Exercise
Please check the three statements that follow against the consulting agreement excerpt, answering yes or no for each and quoting exactly the words that decide it. (a) The license that Consultant grants for rights that cannot be assigned or waived is limited to one country. (b) Consultant must maintain adequate records of expenses incurred in performing services under the agreement. (c) Client will withhold part of Consultant's compensation for social security.

Selected excerpt

4. Artist's and Moral Rights. If Consultant has any rights, including without limitation "artist's rights" or "moral rights," in the Work Product which cannot be assigned, Consultant agrees to waive enforcement worldwide of such rights against Client. In the event that Consultant has any such rights, that cannot be assigned or waived, Consultant hereby grants to Client an exclusive, worldwide, irrevocable, perpetual license to use, reproduce, distribute, create derivative works of, publicly perform and publicly display the Work Product in any medium or format, whether now known of later developed.

 

5. Representations and Warranties. Consultant represents and warrants that: (a) Consultant has the right and unrestricted ability to assign the Work Product to Client as set forth in Section 3 (including without limitation the right to assign any Work Product created by Consultant's employees or contractors), and (b) the Work Product will not infringe upon any copyright, patent, trademark, right of publicity or privacy, or any other proprietary right of any person, whether contractual, statutory or common law. Consultant agrees to indemnify Client from any and all damages, costs, claims, expenses or other liability (including reasonable attorneys' fees) arising from or relating to the breach or alleged breach by Consultant of the representations and warranties set forth in this Section 5

 

6. Independent Contractor Relationship. Consultant's relationship with Client is that of an independent contractor, and nothing in this Agreement is intended to, or should be construed to, create a partnership, agency, joint venture or employment relationship. Consultant will not be entitled to any of the benefits which Client may make available to its employees, including, but not limited to, group health or life insurance, profit-sharing or retirement benefits. Consultant is not authorized to make any representation, contract or commitment on behalf of Client unless specifically authorized in writing to do so by a Client officer. Consultant is solely responsible for, and will file, on a timely basis, all tax returns and payments required to be filed with, or made to, any federal, state or local tax authority with respect to the performance of services and receipt of fees under this Agreement. Consultant is solely responsible for, and must maintain adequate records of, expenses incurred in the course of performing services under this Agreement. No part of Consultant's compensation will be subject to withholding by Client for the payment of any social security, federal, state or any other employee payroll taxes. Client will regularly report amounts paid to Consultant by filing Form 1099-MISC with the Internal Revenue Service as required by law.

Information provided
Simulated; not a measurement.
{"formula": "Zn3InGaO6", "space_group": "R3m", "property": "Seebeck coefficient against doping and temperature", "of": {"carriers": "electrons"}, "method": {"name": "Boltzmann equation at a constant relaxation time, on HSE06's bands with spin–orbit coupling, as our own script fitted them to its levels and r²SCAN's", "program": "The DFT code and BoltzTraP2 26.3.1"}, "notes": ["BoltzTraP2 interpolated the bands from 85 k-points that symmetry leaves distinct, and misses further points near the edges by about 1 meV.", "Each mass is that of one parabolic band with as many electrons and the same conductivity or Seebeck coefficient.", "The values without an axis are for grains of all orientations side by side.", "While one sign of carrier conducts, the coefficient depends on how the relaxation time changes with energy, and not on its length. The second set of values has scattering in proportion to the density of states, which in doped crystals missed measurements by more, nearly always falling short, and sometimes had the wrong sign.", "The highest power factor is sought among the dopings of 10¹⁷ to 10²¹ per cm³ that give the coefficient the carriers' own sign, and leave the Fermi level within 0.5 eV of the gap.", "Doping only moves the Fermi level in the static crystal's bands, which is crude at 10²¹ per cm³. Phonon drag and polarons are left out, and whether the crystal can be so doped or so heated isn't calculated.", "The remaining notes are on the crystal's structure and ground state.", "The gap of an oxide of Zn, Cd, In or tetravalent Sn in r²SCAN is often half the real one."], "caution": "Some of these results are doubtful; see the notes after them.", "values": {"net_doping_per_cm3": [1e+18, 1e+19, 1e+20, 1e+21], "seebeck_coefficient_microvolt_per_K": {"300 K": [-317, -139, -36, null], "600 K": [-408, -217, -72, null], "900 K": [-462, -267, -103, null]}, "seebeck_coefficient_with_scattering_by_density_of_states_microvolt_per_K": {"300 K": [-269, -102, -18, null], "600 K": [-358, -171, -42, null], "900 K": [-410, -218, -65, null]}, "seebeck_coefficient_by_axis_microvolt_per_K": {"a": {"300 K": [-318, -139, -37, null], "600 K": [-408, -217, -73, null], "900 K": [-462, -268, -105, null]}, "c": {"300 K": [-317, -139, -35, null], "600 K": [-407, -217, -71, null], "900 K": [-460, -266, -100, null]}}, "conductivity_over_relaxation_time_1e18_per_ohm_m_s": {"300 K": [0.11, 1.1, 9.5, null], "600 K": [0.1, 1.0, 9.4, null], "900 K": [0.1, 1.0, 9.3, null]}, "conductivity_over_relaxation_time_by_axis_1e18_per_ohm_m_s": {"a": {"300 K": [0.11, 1.1, 9.5, null], "600 K": [0.1, 1.0, 9.4, null], "900 K": [0.1, 1.0, 9.3, null]}, "c": {"300 K": [0.11, 1.1, 9.5, null], "600 K": [0.11, 1.0, 9.4, null], "900 K": [0.1, 1.0, 9.2, null]}}, "fermi_level_above_the_conduction_band_bottom_eV": {"300 K": [-0.03, 0.06, 0.29, null], "600 K": [-0.11, 0.02, 0.28, null], "900 K": [-0.22, -0.03, 0.26, null]}, "conductivity_mass_in_electron_masses": {"300 K": [0.26, 0.26, 0.3, null], "600 K": [0.27, 0.27, 0.3, null], "900 K": [0.28, 0.28, 0.3, null]}, "seebeck_mass_in_electron_masses": {"300 K": [0.25, 0.25, 0.26, null], "600 K": [0.26, 0.26, 0.27, null], "900 K": [0.26, 0.26, 0.27, null]}, "highest_power_factor_over_relaxation_time_1e10_W_per_m_K2_s": {"300 K": 2.1, "600 K": 5.7, "900 K": 10}, "doping_at_that_power_factor_per_cm3": {"300 K": 1e+19, "600 K": 3e+19, "900 K": 6e+19}, "seebeck_coefficient_at_that_power_factor_microvolt_per_K": {"300 K": -129, "600 K": -136, "900 K": -135}, "gap_of_these_bands_eV": 2.79}, "structure": {"cell": {"a": 3.288, "c": 41.393}, "sites": [["Zn", "3a", 0, 0, 0], ["Zn", "3a", 0, 0, 0.1243], ["Zn", "3a", 0, 0, 0.5197], ["In", "3a", 0, 0, 0.2599], ["Ga", "3a", 0, 0, 0.3955], ["O", "3a", 0, 0, 0.0624], ["O", "3a", 0, 0, 0.1719], ["O", "3a", 0, 0, 0.3481], ["O", "3a", 0, 0, 0.4431], ["O", "3a", 0, 0, 0.5671], ["O", "3a", 0, 0, 0.9528]], "relaxed_in": "r²SCAN", "starting_structure": "a calculated one from the Materials Project"}, "ground_state": {"method": "r²SCAN", "program": "dft", "energy_above_hull_meV_per_atom": 14, "magnetic_order": "none"}, "notes_on_the_results": {"notes": ["The bands are r²SCAN's, corrected by a fit to HSE06's own levels at 51 k-points. Near the edges the fit misses a point that is left out of it by about 4 meV, on average.", "The bands have a gap of 2.79 eV, against a gap of 1.54 eV in r²SCAN with spin–orbit coupling.", "Within 0.3 eV of their bottom, the conduction bands have minima at Γ (one valley).", "A null Seebeck coefficient at one doping is where the Fermi level would lie over 0.5 eV beyond the gap, which wasn't calculated."], "on_the_method": {"known_error": "In our only tests with gaps over 1 eV in r²SCAN, on three oxides and TiCoSb, whose gaps reach 2.2 eV, it fell short of all 14 measured coefficients, typically by a third."}}, "run_times": {"this_property": ["r²SCAN+SOC single point with band energies, 4 runs (11 atoms, 100 k-points): from 11 s (bands at 9 k-points) to 21 s (bands at 38 k-points) on 16 vCPUs (AMD EPYC), summing to 59 s.", "r²SCAN+SOC single point with band energies (11 atoms, 100 k-points, bands at 5 k-points): 29 s on 4 vCPUs (AMD EPYC).", "Gaussian-process model of a hybrid's correction to the bands, 3 runs: 1 to 2 s each on 4 vCPUs (Intel Xeon), summing to 4 s.", "HSE06+SOC single point with band energies, 2 runs (11 atoms, 25 k-points, light settings): 1.8 min (bands at 20 k-points) and 2.5 min (bands at 26 k-points) on 16 vCPUs (AMD EPYC).", "BoltzTraP2, band interpolation and Boltzmann transport (11 atoms, 22 bands, 85 irreducible k-points): 8 s on 4 vCPUs (Intel Xeon).", "BoltzTraP2, band interpolation and search for valleys (11 atoms, 22 bands, 85 irreducible k-points): 7 s on 4 vCPUs (Intel Xeon).", "Together these used 88 vCPU-minutes."]}}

Answer
(a) No: "Consultant hereby grants to Client an exclusive, worldwide, irrevocable, perpetual license"
(b) Yes: "must maintain adequate records of, expenses incurred in the course of performing services under this Agreement"
(c) No: "No part of Consultant's compensation will be subject to withholding by Client for the payment of any social security, federal, state or any other employee payroll taxes."